No, cable select has been around longer than that. I remember long ago it seemed like only a few big OEMs like Compaq used the CS setting. This was in the days of Mode4 hard drives. I think CS requires one of the wires to have a break in it so CS cables have a little notch missing near one end. 80 wire came about as speeds increased and they needed more ground wires between the data wires for signal isolation. ATA33/66/100/133 IDE drives need an 80 wire cable to communicate properly with the motherboard or they'll drop their speed.
..... 80 wire came about as speeds increased and they needed more ground wires between the data wires for signal isolation. ATA33/66/100/133 IDE drives need an 80 wire cable to communicate properly with the motherboard or they'll drop their speed.

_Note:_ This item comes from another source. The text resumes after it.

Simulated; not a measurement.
{"material": "Cmcm Nb₂B₃(010) on I4₁md NbAs(101)", "family": "joints between two conductors", "design": {"substrate": "NbAs", "film": "Nb2B3", "fit": 1}, "method": "One abrupt interface between two stoichiometric slabs in vacuum, at 0 K, with the film strained to the substrate. Indices are on the axes of each space group's standard setting. Each crystal was relaxed beforehand in r²SCAN+rVV10 in VASP. The learned potential PET-MAD ranked its faces and endings, and with D3 chose the arrangement, and but for magnetic metals and some other magnets set the film's thinning and inner displacements and each slab's far face, which DFT holds as they are. r²SCAN+rVV10 in our DFT code (PAW, 480 eV, dipole correction) relaxed up to 6 Å on each side of the interface, and the same atoms of each slab alone, for up to three pairs of endings. The values are those of the pair with the highest work of separation less the cost of its two cuts, which is the potential's less what the bare slabs gain in DFT.", "check_against_measurements": {"summary": "The works were compared with published values for 30 pairs. The 6 pairs of solid elements, whose values rest on estimated surface energies, were 0.27 J/m² off (root mean square), but the 24 of a metal on a carbide, nitride or boride, mostly measured as liquid drops and then raised by 28% (the median by which the solid metals' calculated surface energies exceed their liquids' measured surface tensions), were 1.3 J/m² too high on average, and their differences hardly beat predicting none (1.15 against 1.26 J/m²). The work functions of 41 faces, nearly all of elements, were 0.31 eV off, and 0.11 eV too low on average. Works between other compounds, and the distance, are unchecked. About a fifth of the library was added after this comparison: most of its magnets, ordered alloys and semimetals, every crystal of over 24 atoms, and those with Pr, Nd or a noble gas.", "properties": {"work of separation": {"bar": "missed, with an error in a change of 1.18 J/m², against a bar of 0.45 and 1.44 for predicting no change", "least_change_taken_as_resolved": "1.45 J/m²"}, "contact potential": {"bar": "missed, with an error in a change of 0.41 eV, against a bar of 0.30 and 0.82 for predicting no change", "least_change_taken_as_resolved": "0.45 eV"}}}, "warnings": ["Nothing tests how far the two crystals would react in time, or whether this interface could be grown. Other faces, endings or oxygen contents can give very different values."], "substrate": {"formula": "NbAs", "space_group": "I4_1md", "lattice_lengths_A": [3.454, 3.454, 11.718], "face": "(101)", "cells_in_the_ending": 1, "outer_planes_before_relaxing": "As, Nb at 0.6 Å, Nb at 1.4 Å, As at 2.5 Å", "on_the_relaxed_bare_face": "each element's outermost atom lies at a depth of 0.0 Å for As and 0.6 Å for Nb", "bare_work_function_eV": 4.47}, "film": {"formula": "Nb2B3", "space_group": "Cmcm", "lattice_lengths_A": [3.302, 19.476, 3.123], "face": "(010)", "cells_in_the_ending": 1, "outer_planes_before_relaxing": "Nb, B at 0.7 Å, B at 1.7 Å, Nb at 2.6 Å", "on_the_relaxed_bare_face": "each element's outermost atom lies at a depth of 0.0 Å for Nb and 0.7 Å for B", "note": "The lattice lengths are the unstrained crystal's, and the bare levels the strained film's.", "bare_work_function_eV": 4.09}, "fit": "6 cells of Nb₂B₃(010) on 3 of NbAs(101), with [001] along [1-1-1], in 63.3 Å² and 168 atoms; the film is strained by +3.0% and −0.7% in the plane and −0.4% along its normal", "values": {"work_of_separation_J_per_m2": 3.5, "shortest_distance_across_A": 2.47, "contact_potential_eV": -0.38}, "standard_errors": {}, "definitions": {"work_of_separation_J_per_m2": "The energy to part the interface into two relaxed slabs, with the film still strained.", "shortest_distance_across_A": "The shortest distance between an atom of the substrate and one of the film.", "contact_potential_eV": "The film's work function less the substrate's, on the bare faces that join."}, "search": ["the learned potential PET-MAD, with D3's dispersion, relaxed 32 placings of 2 pairs of endings, and has a work of separation of 3.82 J/m² for this one", "NbAs ends, before relaxing and in one cell of its face, in As, Nb at 0.6 Å, Nb at 1.4 Å, As at 2.5 Å", "Nb₂B₃ ends, before relaxing and in one cell of its face, in Nb, B at 0.7 Å, B at 1.7 Å, Nb at 2.6 Å"], "other_endings": ["in the same DFT with NbAs ending in As, As at 0.8 Å, Nb at 1.4 Å, Nb at 2.2 Å, which ranks 0.13 J/m² behind: contact potential −1.26 eV and work of separation 3.53 J/m², with a bare work function of 5.36 eV for NbAs and B–As nearest across (its joined cell's furthest atom, of As, moved 0.28 Å)"], "bonding": "shortest distance across 2.47 Å (Nb–As, the film's atom first); contacts within 1.17 times their covalent radii and 0.7 Å of both atoms' shortest: Nb–As 12.6 per nm² at 2.47–3.13 Å, Nb–Nb 14.2 per nm² at 2.76–3.52 Å, B–Nb 1.6 per nm² at 2.88 Å", "structure": {"cell_A": [[1.727, 6.108, 0.0], [-10.361, 0.0, 0.0], [0.0, 0.0, 44.8]], "symbols": "As Nb Nb As As Nb Nb As As Nb Nb As As Nb Nb As As Nb Nb As As Nb Nb As As Nb Nb As As Nb Nb As As Nb Nb As As Nb Nb As As Nb Nb As As Nb Nb As Nb B B Nb B B Nb B B Nb Nb B B Nb B B Nb B B Nb Nb B B Nb B B Nb B B Nb Nb B B Nb B B Nb B B Nb Nb B B Nb B B Nb B B Nb Nb B B Nb B B Nb B B Nb Nb B B Nb B B Nb B B Nb Nb B B Nb B B Nb B B Nb Nb B B Nb B B Nb B B Nb Nb B B Nb B B Nb B B Nb Nb B B Nb B B Nb B B Nb Nb B B Nb B B Nb B B Nb", "substrate_atoms": 48, "positions_from_the_learned_potential_A": [[-5.2, 4.73, 6.56], [-5.18, 2.58, 7.83], [-6.91, 5.2, 8.52], [-6.91, 1.04, 9.05], [-5.18, 3.85, 9.98], [-5.18, 1.45, 11.03], [-6.91, 4.26, 11.87], [-6.91, 0.04, 12.43], [-5.18, 2.85, 13.26], [-5.18, 0.47, 14.34], [-6.92, 3.27, 15.18], [-5.18, 5.15, 15.69], [-5.15, 1.88, 16.52], [-6.91, 5.59, 17.62], [-6.9, 1.93, 18.44], [-5.32, 4.01, 18.89], [-1.75, 4.73, 6.56], [-1.72, 2.58, 7.83], [-3.46, 5.2, 8.52], [-3.45, 1.04, 9.05], [-1.73, 3.85, 9.98], [-1.73, 1.45, 11.03], [-3.45, 4.26, 11.87], [-3.45, 0.04, 12.43], [-1.73, 2.85, 13.26], [-1.72, 0.47, 14.35], [-3.43, 3.28, 15.18], [-1.72, 5.2, 15.74], [-1.63, 1.86, 16.57], [-3.54, 5.64, 17.64], [-3.39, 2.22, 18.43], [-1.84, 4.19, 18.74], [-8.66, 4.73, 6.56], [-8.63, 2.58, 7.83], [-0.0, 5.2, 8.52], [0.0, 1.04, 9.05], [-8.64, 3.85, 9.98], [-8.63, 1.45, 11.03], [-0.0, 4.26, 11.87], [0.0, 0.04, 12.43], [-8.63, 2.85, 13.26], [-8.64, 0.47, 14.35], [0.01, 3.3, 15.18], [-8.66, 5.18, 15.74], [-8.66, 1.86, 16.56], [-0.01, 5.66, 17.74], [0.09, 2.06, 18.71], [-8.62, 4.19, 18.93], [-5.84, 3.82, 38.24], [-4.69, 1.78, 37.55], [-4.26, 3.31, 36.61], [-6.28, 2.29, 35.71], [-4.26, 3.31, 34.82], [-4.69, 1.78, 33.93], [-5.84, 3.82, 33.06], [-4.69, 1.79, 32.16], [-4.26, 3.31, 31.19], [-6.28, 2.3, 30.47], [-4.26, 3.31, 28.63], [-6.28, 2.3, 27.91], [-5.84, 3.82, 26.94], [-4.69, 1.79, 26.04], [-5.84, 3.82, 25.16], [-6.28, 2.29, 24.28], [-7.42, 4.34, 23.4], [-6.26, 2.28, 22.48], [-5.85, 3.83, 21.61], [-7.87, 2.78, 20.9], [-2.68, 2.8, 38.24], [-1.53, 0.77, 37.55], [-1.1, 2.29, 36.61], [-3.11, 1.28, 35.71], [-1.1, 2.29, 34.82], [-1.53, 0.77, 33.93], [-2.68, 2.8, 33.06], [-1.53, 0.77, 32.16], [-1.1, 2.29, 31.19], [-3.11, 1.28, 30.47], [-1.1, 2.3, 28.63], [-3.11, 1.28, 27.91], [-2.68, 2.8, 26.94], [-1.53, 0.77, 26.04], [-2.68, 2.8, 25.16], [-3.12, 1.28, 24.27], [-4.26, 3.32, 23.38], [-3.12, 1.29, 22.46], [-2.68, 2.79, 21.57], [-4.75, 1.77, 20.74], [0.49, 1.78, 38.24], [-7.0, 5.86, 37.55], [-8.29, 1.28, 36.61], [0.06, 0.26, 35.71], [-8.29, 1.28, 34.82], [-7.0, 5.86, 33.93], [0.49, 1.79, 33.06], [-7.0, 5.86, 32.16], [-8.29, 1.28, 31.19], [0.05, 0.26, 30.47], [-8.29, 1.28, 28.63], [0.05, 0.26, 27.91], [0.49, 1.79, 26.94], [-6.99, 5.86, 26.04], [0.49, 1.78, 25.16], [0.06, 0.27, 24.26], [-1.09, 2.29, 23.37], [0.05, 0.28, 22.43], [0.46, 1.77, 21.45], [-1.57, 0.76, 20.72], [-6.71, 0.77, 38.24], [-3.83, 4.84, 37.55], [-5.12, 0.26, 36.61], [-5.41, 5.35, 35.71], [-5.12, 0.26, 34.82], [-3.83, 4.84, 33.93], [-6.71, 0.77, 33.06], [-3.83, 4.84, 32.16], [-5.13, 0.26, 31.19], [-5.42, 5.35, 30.47], [-5.13, 0.26, 28.63], [-5.41, 5.35, 27.91], [-6.71, 0.77, 26.94], [-3.83, 4.84, 26.04], [-6.71, 0.76, 25.16], [-5.41, 5.35, 24.27], [-8.29, 1.25, 23.38], [-5.41, 5.34, 22.44], [-6.73, 0.74, 21.55], [-7.0, 5.86, 20.67], [-1.82, 5.86, 38.24], [-0.66, 3.82, 37.55], [-0.23, 5.35, 36.61], [-2.25, 4.33, 35.71], [-0.23, 5.35, 34.82], [-0.66, 3.82, 33.93], [-1.81, 5.86, 33.06], [-0.66, 3.82, 32.16], [-0.23, 5.35, 31.19], [-2.25, 4.33, 30.47], [-0.23, 5.35, 28.63], [-2.25, 4.33, 27.91], [-1.82, 5.86, 26.94], [-0.66, 3.82, 26.04], [-1.82, 5.86, 25.17], [-2.25, 4.33, 24.28], [-5.13, 0.25, 23.39], [-2.24, 4.33, 22.49], [-1.82, 5.88, 21.62], [-3.75, 4.83, 20.76], [1.35, 4.84, 38.24], [-7.86, 2.8, 37.55], [-7.43, 4.33, 36.61], [0.92, 3.31, 35.71], [-7.43, 4.33, 34.82], [-7.86, 2.8, 33.93], [1.35, 4.84, 33.06], [-7.86, 2.8, 32.16], [-7.43, 4.33, 31.19], [0.92, 3.31, 30.47], [-7.43, 4.33, 28.63], [0.92, 3.31, 27.91], [1.35, 4.84, 26.94], [-7.86, 2.8, 26.04], [1.35, 4.84, 25.16], [0.92, 3.31, 24.28], [-0.23, 5.37, 23.41], [0.93, 3.31, 22.51], [1.36, 4.87, 21.64], [-0.6, 3.88, 20.87]], "relaxed_positions_A": [[-5.2, 4.73, 6.56], [-5.18, 2.58, 7.83], [-6.91, 5.2, 8.52], [-6.91, 1.04, 9.05], [-5.18, 3.85, 9.98], [-5.18, 1.45, 11.03], [-6.91, 4.26, 11.87], [-6.91, 0.04, 12.43], [-5.18, 2.85, 13.26], [-5.17, 0.47, 14.35], [-6.92, 3.27, 15.18], [-5.19, 5.15, 15.68], [-5.14, 1.88, 16.56], [-6.9, 5.59, 17.61], [-6.88, 1.96, 18.48], [-5.29, 4.08, 18.91], [-1.75, 4.73, 6.56], [-1.72, 2.58, 7.83], [-3.46, 5.2, 8.52], [-3.45, 1.04, 9.05], [-1.73, 3.85, 9.98], [-1.73, 1.45, 11.03], [-3.45, 4.26, 11.87], [-3.45, 0.04, 12.43], [-1.73, 2.85, 13.26], [-1.72, 0.48, 14.36], [-3.43, 3.28, 15.18], [-1.71, 5.19, 15.75], [-1.65, 1.87, 16.6], [-3.54, 5.63, 17.61], [-3.36, 2.26, 18.47], [-1.82, 4.26, 18.78], [-8.66, 4.73, 6.56], [-8.63, 2.58, 7.83], [-0.0, 5.2, 8.52], [0.0, 1.04, 9.05], [-8.64, 3.85, 9.98], [-8.63, 1.45, 11.03], [0.0, 4.26, 11.87], [0.0, 0.04, 12.43], [-8.63, 2.85, 13.26], [-8.64, 0.47, 14.35], [0.01, 3.28, 15.19], [-8.65, 5.17, 15.74], [-8.65, 1.87, 16.59], [0.01, 5.66, 17.72], [0.06, 2.14, 18.67], [-8.57, 4.2, 18.95], [-5.87, 3.83, 38.33], [-4.72, 1.8, 37.64], [-4.29, 3.33, 36.7], [-6.3, 2.31, 35.79], [-4.29, 3.33, 34.91], [-4.72, 1.8, 34.02], [-5.87, 3.84, 33.15], [-4.72, 1.8, 32.24], [-4.29, 3.33, 31.28], [-6.3, 2.31, 30.56], [-4.29, 3.33, 28.71], [-6.3, 2.31, 27.99], [-5.87, 3.84, 27.03], [-4.72, 1.8, 26.12], [-5.86, 3.83, 25.23], [-6.3, 2.3, 24.34], [-7.44, 4.36, 23.46], [-6.28, 2.29, 22.53], [-5.87, 3.83, 21.68], [-7.9, 2.8, 20.95], [-2.7, 2.82, 38.33], [-1.55, 0.78, 37.64], [-1.12, 2.31, 36.7], [-3.13, 1.29, 35.79], [-1.12, 2.31, 34.91], [-1.55, 0.78, 34.02], [-2.7, 2.82, 33.15], [-1.55, 0.78, 32.24], [-1.12, 2.31, 31.28], [-3.14, 1.29, 30.56], [-1.12, 2.31, 28.71], [-3.14, 1.29, 27.99], [-2.7, 2.82, 27.03], [-1.55, 0.78, 26.12], [-2.7, 2.82, 25.23], [-3.13, 1.3, 24.34], [-4.28, 3.33, 23.44], [-3.15, 1.31, 22.51], [-2.7, 2.8, 21.62], [-4.77, 1.81, 20.81], [0.46, 1.8, 38.33], [-7.02, 5.87, 37.64], [-8.32, 1.29, 36.7], [0.03, 0.27, 35.79], [-8.32, 1.29, 34.91], [-7.02, 5.87, 34.02], [0.46, 1.8, 33.15], [-7.02, 5.87, 32.24], [-8.32, 1.29, 31.28], [0.03, 0.27, 30.56], [-8.32, 1.29, 28.71], [0.03, 0.27, 27.99], [0.46, 1.8, 27.03], [-7.02, 5.87, 26.12], [0.46, 1.8, 25.23], [0.03, 0.28, 24.33], [-1.12, 2.3, 23.44], [0.01, 0.3, 22.47], [0.43, 1.78, 21.51], [-1.61, 0.77, 20.78], [-6.73, 0.78, 38.33], [-3.86, 4.85, 37.64], [-5.15, 0.27, 36.7], [-5.44, 5.36, 35.79], [-5.15, 0.27, 34.91], [-3.86, 4.85, 34.02], [-6.73, 0.78, 33.15], [-3.86, 4.86, 32.24], [-5.15, 0.27, 31.28], [-5.44, 5.36, 30.56], [-5.15, 0.27, 28.71], [-5.44, 5.36, 27.99], [-6.73, 0.78, 27.03], [-3.85, 4.86, 26.12], [-6.74, 0.78, 25.22], [-5.44, 5.36, 24.33], [-8.33, 1.28, 23.43], [-5.44, 5.36, 22.48], [-6.76, 0.76, 21.57], [-7.03, 5.84, 20.72], [-1.84, 5.87, 38.33], [-0.69, 3.83, 37.64], [-0.26, 5.36, 36.7], [-2.27, 4.34, 35.79], [-0.26, 5.36, 34.91], [-0.69, 3.84, 34.02], [-1.84, 5.87, 33.15], [-0.69, 3.84, 32.24], [-0.26, 5.36, 31.28], [-2.27, 4.35, 30.56], [-0.26, 5.37, 28.71], [-2.27, 4.35, 27.99], [-1.84, 5.87, 27.03], [-0.69, 3.84, 26.12], [-1.84, 5.88, 25.23], [-2.27, 4.34, 24.35], [-5.16, 0.26, 23.45], [-2.26, 4.34, 22.54], [-1.84, 5.91, 21.66], [-3.76, 4.84, 20.84], [1.33, 4.85, 38.33], [-7.88, 2.82, 37.64], [-7.45, 4.34, 36.7], [0.89, 3.33, 35.79], [-7.45, 4.35, 34.91], [-7.88, 2.82, 34.02], [1.33, 4.86, 33.15], [-7.88, 2.82, 32.24], [-7.45, 4.35, 31.28], [0.89, 3.33, 30.56], [-7.45, 4.35, 28.71], [0.89, 3.33, 27.99], [1.33, 4.86, 27.03], [-7.88, 2.82, 26.12], [1.33, 4.86, 25.23], [0.9, 3.32, 24.35], [-0.25, 5.37, 23.46], [0.9, 3.32, 22.56], [1.32, 4.88, 21.7], [-0.64, 3.89, 20.91]], "largest_force_eV_per_A": 0.025}, "run_times": ["structure search with the learned potential PET-MAD and D3 (168 atoms): 277 s on 16 vCPUs (AMD EPYC).", "r²SCAN+rVV10 relaxation of a slab in our DFT code, 5 runs (48 to 168 atoms): 78 to 981 s each on 16 vCPUs (Intel Xeon).", "r²SCAN+rVV10 single point of a slab in our DFT code, 4 runs (48 to 168 atoms): 41 to 541 s each on 16 vCPUs (AMD EPYC, Intel Xeon).", "r²SCAN+rVV10 single point of a slab in our DFT code (120 atoms): 606 s on 16 vCPUs (Intel Xeon)."]}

You made me curious, so I went and looked it up. That is correct. 80 wire cables are needed to enable faster communication between motherboard and the drive.
On topic, I can't find anything about a mediamax hard drive.Where was it bought?
OK, here's what I found. Mediamax is a label put on drives that have failed testing at a manufacturer's facility and been refurbished by a third party. These are generically called "White Label" drives. I found a description here: White Label Drive Information
If you can return the drive, my advice is to do so and buy one with a brand name you recognize.
Yeah OP, I'd call that a bad drive, actually. Might even be a mislabeled drive. Replace it ASAP.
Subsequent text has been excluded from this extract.